▸ What you are asked to do
Restate word for word the lines of the records below, starting at the line that contains "300 | 0.66 |" and ending at the line that contains "433 | 1.1 |", with both of those lines included and nothing else.

(Collected data entries)
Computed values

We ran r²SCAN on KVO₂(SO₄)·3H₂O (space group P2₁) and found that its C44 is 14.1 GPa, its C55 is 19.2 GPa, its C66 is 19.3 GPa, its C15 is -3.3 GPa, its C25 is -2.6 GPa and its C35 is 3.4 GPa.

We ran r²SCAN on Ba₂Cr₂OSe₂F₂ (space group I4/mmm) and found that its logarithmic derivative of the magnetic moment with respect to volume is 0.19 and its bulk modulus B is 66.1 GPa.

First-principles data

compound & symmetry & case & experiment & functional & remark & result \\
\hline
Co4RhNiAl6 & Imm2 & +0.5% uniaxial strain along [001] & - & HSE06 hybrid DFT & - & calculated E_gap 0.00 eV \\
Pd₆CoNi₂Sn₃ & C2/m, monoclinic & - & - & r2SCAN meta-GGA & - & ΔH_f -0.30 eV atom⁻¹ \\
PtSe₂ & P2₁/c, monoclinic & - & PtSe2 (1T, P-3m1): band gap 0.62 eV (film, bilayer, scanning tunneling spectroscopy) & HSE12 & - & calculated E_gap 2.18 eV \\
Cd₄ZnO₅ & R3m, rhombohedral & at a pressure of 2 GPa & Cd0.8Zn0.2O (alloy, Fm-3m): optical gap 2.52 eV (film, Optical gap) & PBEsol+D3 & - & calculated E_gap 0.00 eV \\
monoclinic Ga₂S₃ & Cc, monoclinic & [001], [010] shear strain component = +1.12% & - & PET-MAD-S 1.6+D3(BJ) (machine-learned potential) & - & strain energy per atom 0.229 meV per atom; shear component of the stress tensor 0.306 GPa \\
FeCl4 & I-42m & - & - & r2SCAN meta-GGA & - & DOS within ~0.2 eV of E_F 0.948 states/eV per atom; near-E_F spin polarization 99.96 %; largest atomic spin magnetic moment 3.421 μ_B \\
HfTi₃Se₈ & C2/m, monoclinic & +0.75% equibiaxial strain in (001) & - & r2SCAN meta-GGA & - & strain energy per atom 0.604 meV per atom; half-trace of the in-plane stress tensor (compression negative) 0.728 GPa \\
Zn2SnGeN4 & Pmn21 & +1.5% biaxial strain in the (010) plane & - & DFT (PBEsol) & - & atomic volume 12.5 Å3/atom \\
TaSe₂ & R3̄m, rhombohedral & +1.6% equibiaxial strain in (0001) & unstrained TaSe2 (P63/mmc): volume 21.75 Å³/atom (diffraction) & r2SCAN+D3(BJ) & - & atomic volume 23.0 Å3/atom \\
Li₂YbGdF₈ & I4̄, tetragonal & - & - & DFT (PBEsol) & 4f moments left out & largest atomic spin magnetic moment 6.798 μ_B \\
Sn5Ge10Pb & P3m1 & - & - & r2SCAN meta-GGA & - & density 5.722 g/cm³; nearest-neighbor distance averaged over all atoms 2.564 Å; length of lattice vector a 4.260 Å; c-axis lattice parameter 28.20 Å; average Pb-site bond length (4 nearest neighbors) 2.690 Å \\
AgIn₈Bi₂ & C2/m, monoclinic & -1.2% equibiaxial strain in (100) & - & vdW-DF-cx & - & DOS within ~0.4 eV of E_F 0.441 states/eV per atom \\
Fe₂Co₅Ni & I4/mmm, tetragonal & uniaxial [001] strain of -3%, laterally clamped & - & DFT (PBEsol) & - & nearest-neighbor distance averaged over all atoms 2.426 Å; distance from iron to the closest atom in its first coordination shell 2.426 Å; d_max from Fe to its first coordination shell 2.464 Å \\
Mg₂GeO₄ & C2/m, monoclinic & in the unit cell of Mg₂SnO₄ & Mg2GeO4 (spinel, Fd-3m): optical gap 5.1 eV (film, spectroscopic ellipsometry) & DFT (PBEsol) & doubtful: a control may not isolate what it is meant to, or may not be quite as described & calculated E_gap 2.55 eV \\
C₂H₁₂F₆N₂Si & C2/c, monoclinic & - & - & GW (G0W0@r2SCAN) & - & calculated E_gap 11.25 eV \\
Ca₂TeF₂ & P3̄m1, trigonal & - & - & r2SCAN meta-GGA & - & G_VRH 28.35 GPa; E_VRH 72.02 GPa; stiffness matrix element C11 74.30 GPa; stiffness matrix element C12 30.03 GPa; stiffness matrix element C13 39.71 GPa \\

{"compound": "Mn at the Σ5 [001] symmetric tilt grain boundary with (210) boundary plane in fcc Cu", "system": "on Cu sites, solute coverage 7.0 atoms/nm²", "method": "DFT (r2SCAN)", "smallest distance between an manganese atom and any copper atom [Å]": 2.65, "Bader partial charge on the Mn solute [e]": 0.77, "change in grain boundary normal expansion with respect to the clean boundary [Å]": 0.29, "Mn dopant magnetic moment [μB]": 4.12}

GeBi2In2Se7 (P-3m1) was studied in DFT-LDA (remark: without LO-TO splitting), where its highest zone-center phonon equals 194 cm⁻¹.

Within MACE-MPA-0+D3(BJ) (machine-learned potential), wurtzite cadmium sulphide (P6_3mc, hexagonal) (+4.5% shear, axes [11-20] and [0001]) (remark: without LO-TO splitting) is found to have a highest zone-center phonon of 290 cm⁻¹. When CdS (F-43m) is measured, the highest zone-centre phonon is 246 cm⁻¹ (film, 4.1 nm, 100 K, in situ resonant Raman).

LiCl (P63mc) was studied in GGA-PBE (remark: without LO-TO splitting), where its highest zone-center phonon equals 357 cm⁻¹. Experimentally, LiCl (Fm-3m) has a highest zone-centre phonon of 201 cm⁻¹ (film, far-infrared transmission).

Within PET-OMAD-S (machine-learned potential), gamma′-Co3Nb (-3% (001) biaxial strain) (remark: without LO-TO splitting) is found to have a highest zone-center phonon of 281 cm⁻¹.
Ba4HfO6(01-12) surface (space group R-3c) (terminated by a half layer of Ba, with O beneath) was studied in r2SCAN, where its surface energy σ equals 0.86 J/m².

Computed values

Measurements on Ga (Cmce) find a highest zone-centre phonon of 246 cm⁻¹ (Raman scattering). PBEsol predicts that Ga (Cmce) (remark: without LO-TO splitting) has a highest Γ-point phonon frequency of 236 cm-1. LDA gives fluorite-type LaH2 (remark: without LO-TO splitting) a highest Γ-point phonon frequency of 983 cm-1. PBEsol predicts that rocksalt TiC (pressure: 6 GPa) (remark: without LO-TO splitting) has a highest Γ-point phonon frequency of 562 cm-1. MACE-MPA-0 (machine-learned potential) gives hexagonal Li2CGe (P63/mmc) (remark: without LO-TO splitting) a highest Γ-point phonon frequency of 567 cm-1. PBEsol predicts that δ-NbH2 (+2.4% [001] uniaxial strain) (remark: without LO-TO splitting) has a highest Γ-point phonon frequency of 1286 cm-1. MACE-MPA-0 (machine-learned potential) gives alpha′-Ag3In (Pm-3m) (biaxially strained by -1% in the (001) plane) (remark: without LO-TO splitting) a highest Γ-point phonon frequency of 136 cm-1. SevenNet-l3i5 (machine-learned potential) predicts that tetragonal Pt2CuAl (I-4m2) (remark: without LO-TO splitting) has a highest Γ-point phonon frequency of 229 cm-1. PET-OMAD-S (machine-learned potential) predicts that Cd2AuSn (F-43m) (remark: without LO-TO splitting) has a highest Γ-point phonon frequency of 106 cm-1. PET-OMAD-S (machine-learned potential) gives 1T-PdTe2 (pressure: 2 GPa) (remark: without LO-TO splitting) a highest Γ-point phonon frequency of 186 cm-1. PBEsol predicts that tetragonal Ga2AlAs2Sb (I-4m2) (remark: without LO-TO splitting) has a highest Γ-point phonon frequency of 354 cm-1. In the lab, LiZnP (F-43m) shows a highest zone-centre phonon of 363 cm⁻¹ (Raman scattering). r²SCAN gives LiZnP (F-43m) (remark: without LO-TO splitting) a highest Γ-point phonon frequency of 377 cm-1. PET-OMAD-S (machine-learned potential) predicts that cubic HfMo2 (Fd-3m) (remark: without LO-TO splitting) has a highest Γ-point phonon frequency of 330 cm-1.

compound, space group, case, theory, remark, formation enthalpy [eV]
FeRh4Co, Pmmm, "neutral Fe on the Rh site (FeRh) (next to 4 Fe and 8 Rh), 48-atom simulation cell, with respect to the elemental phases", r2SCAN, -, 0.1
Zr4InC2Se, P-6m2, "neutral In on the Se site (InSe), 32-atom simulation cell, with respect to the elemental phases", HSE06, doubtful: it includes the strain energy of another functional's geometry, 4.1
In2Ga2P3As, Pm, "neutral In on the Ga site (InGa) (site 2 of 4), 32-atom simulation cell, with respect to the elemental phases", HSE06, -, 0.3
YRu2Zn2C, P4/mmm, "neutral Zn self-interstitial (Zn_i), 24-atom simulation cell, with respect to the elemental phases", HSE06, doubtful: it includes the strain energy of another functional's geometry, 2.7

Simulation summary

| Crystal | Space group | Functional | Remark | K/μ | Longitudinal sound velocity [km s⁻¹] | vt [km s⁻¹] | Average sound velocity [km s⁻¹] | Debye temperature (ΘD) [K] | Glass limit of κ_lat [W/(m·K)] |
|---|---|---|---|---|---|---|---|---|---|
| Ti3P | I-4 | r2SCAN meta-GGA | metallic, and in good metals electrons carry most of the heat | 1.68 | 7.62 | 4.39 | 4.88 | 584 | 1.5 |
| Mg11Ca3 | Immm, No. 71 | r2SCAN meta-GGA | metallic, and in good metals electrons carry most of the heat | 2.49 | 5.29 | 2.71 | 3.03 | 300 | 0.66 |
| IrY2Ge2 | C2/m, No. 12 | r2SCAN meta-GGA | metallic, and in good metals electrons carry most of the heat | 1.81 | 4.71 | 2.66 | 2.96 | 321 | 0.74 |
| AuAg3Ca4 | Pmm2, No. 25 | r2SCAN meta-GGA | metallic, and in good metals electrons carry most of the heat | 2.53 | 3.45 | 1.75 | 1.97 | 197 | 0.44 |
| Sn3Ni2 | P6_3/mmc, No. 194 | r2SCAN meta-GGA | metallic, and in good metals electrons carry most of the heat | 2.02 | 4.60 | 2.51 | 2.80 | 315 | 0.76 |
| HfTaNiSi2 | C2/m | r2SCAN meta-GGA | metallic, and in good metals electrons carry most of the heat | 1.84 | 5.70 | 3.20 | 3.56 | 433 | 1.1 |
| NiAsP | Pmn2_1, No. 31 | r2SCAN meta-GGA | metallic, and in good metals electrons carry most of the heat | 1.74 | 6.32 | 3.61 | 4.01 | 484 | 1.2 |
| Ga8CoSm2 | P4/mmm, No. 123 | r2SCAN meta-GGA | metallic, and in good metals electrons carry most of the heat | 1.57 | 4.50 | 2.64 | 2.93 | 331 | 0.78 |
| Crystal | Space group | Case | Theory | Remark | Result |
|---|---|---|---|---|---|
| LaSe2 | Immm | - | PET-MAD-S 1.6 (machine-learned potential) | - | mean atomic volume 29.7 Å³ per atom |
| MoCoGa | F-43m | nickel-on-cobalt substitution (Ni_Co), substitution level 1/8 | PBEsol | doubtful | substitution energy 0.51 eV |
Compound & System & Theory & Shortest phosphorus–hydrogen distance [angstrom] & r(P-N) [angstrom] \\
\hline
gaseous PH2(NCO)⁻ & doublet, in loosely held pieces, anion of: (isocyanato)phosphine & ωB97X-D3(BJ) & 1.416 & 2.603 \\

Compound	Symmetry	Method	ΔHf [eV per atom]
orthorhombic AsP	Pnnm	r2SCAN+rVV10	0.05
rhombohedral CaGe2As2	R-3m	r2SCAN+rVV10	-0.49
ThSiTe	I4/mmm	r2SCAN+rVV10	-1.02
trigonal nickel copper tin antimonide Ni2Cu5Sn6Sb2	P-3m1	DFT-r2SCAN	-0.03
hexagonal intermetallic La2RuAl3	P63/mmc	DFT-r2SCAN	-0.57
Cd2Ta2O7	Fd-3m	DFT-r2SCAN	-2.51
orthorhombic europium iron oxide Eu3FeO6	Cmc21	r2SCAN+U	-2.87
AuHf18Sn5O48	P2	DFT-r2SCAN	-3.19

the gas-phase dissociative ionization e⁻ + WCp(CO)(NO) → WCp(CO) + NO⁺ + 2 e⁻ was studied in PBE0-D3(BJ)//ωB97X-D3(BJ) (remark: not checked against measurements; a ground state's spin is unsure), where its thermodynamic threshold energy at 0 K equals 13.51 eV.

▸ Result
| Mg11Ca3 | Immm, No. 71 | r2SCAN meta-GGA | metallic, and in good metals electrons carry most of the heat | 2.49 | 5.29 | 2.71 | 3.03 | 300 | 0.66 |
| IrY2Ge2 | C2/m, No. 12 | r2SCAN meta-GGA | metallic, and in good metals electrons carry most of the heat | 1.81 | 4.71 | 2.66 | 2.96 | 321 | 0.74 |
| AuAg3Ca4 | Pmm2, No. 25 | r2SCAN meta-GGA | metallic, and in good metals electrons carry most of the heat | 2.53 | 3.45 | 1.75 | 1.97 | 197 | 0.44 |
| Sn3Ni2 | P6_3/mmc, No. 194 | r2SCAN meta-GGA | metallic, and in good metals electrons carry most of the heat | 2.02 | 4.60 | 2.51 | 2.80 | 315 | 0.76 |
| HfTaNiSi2 | C2/m | r2SCAN meta-GGA | metallic, and in good metals electrons carry most of the heat | 1.84 | 5.70 | 3.20 | 3.56 | 433 | 1.1 |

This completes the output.